What is pH if (i) [H_3O^+]=5.6xx10^-5*mol*L^-1; and (ii) if [HO^-]=10^-7*mol*L^-1?

Jun 25, 2017

$\left(i\right)$ $p H = 4.25 \ldots \ldots \ldots \ldots \ldots . .$

Explanation:

By definition, $p H = - {\log}_{10} \left[{H}_{3} {O}^{+}\right]$, and thus for (i)....

$p H = - {\log}_{10} \left(5.6 \times {10}^{-} 5\right) = - \left(- 4.25\right) = 4.25$ (if I have counted up the zeroes properly........)

But since $\left[{H}_{3} {O}^{+}\right] \times \left[H {O}^{-}\right] = {10}^{-} 14$, we can take ${\log}_{10}$ of both sides, and gets........

${\log}_{10} \left[{H}_{3} {O}^{+}\right] + {\log}_{10} \left[H {O}^{-}\right] = {\log}_{10} {10}^{-} 14 = - 14$

Equivalently, multiplying each side by $- 1$............

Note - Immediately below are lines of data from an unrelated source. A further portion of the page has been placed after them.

A fitted model's guesses for materials that may not exist (not first-principles results).

| Crystal | Symmetry | System | Method | Result |
|---|---|---|---|---|
| tetragonal Ti2TaPtSb2 | I-42d | temperature: 300 K | ML-r2SCAN meta-GGA | lattice thermal conductivity at a grain size of 100 nm 5 W m⁻¹ K⁻¹ |
| orthorhombic AcAl2N3 | Cmc2_1 | V_N[0] | ML-r2SCAN meta-GGA | total magnetic moment difference (cell with one vacancy minus perfect cell) 0.91 μ_B |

# Learned estimates of DFT results for materials that may not exist (not calculations)

ML-r²SCAN run on copper containing dissolved phosphorus at 900 kelvin finished: free energy change per solute atom on segregation from the bulk to grain boundaries = -0.83 eV
ML-r²SCAN run on nickel containing dissolved niobium at 500 kelvin finished: free energy change per solute atom on segregation from the bulk to grain boundaries = -0.62 eV
ML-r²SCAN run on nickel containing dissolved carbon at 900 kelvin finished: free energy change per solute atom on segregation from the bulk to grain boundaries = -0.79 eV
ML-r²SCAN run on platinum containing dissolved mercury at 700 kelvin finished: free energy change per solute atom on segregation from the bulk to grain boundaries = -0.33 eV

${\underbrace{- {\log}_{10} \left[{H}_{3} {O}^{+}\right]}}_{\textcolor{red}{p H}} {\underbrace{- {\log}_{10} \left[H {O}^{-}\right]}}_{\textcolor{b l u e}{p O H}} = + 14$

And thus our defining relationship......

$\textcolor{red}{p H} + \textcolor{b l u e}{p O H} = 14$

And so (ii) if $\left[H {O}^{-}\right] = {10}^{-} 7 \cdot m o l \cdot {L}^{-} 1$, $p O H = 7$ (why?), and $p H = 7$. Agreed?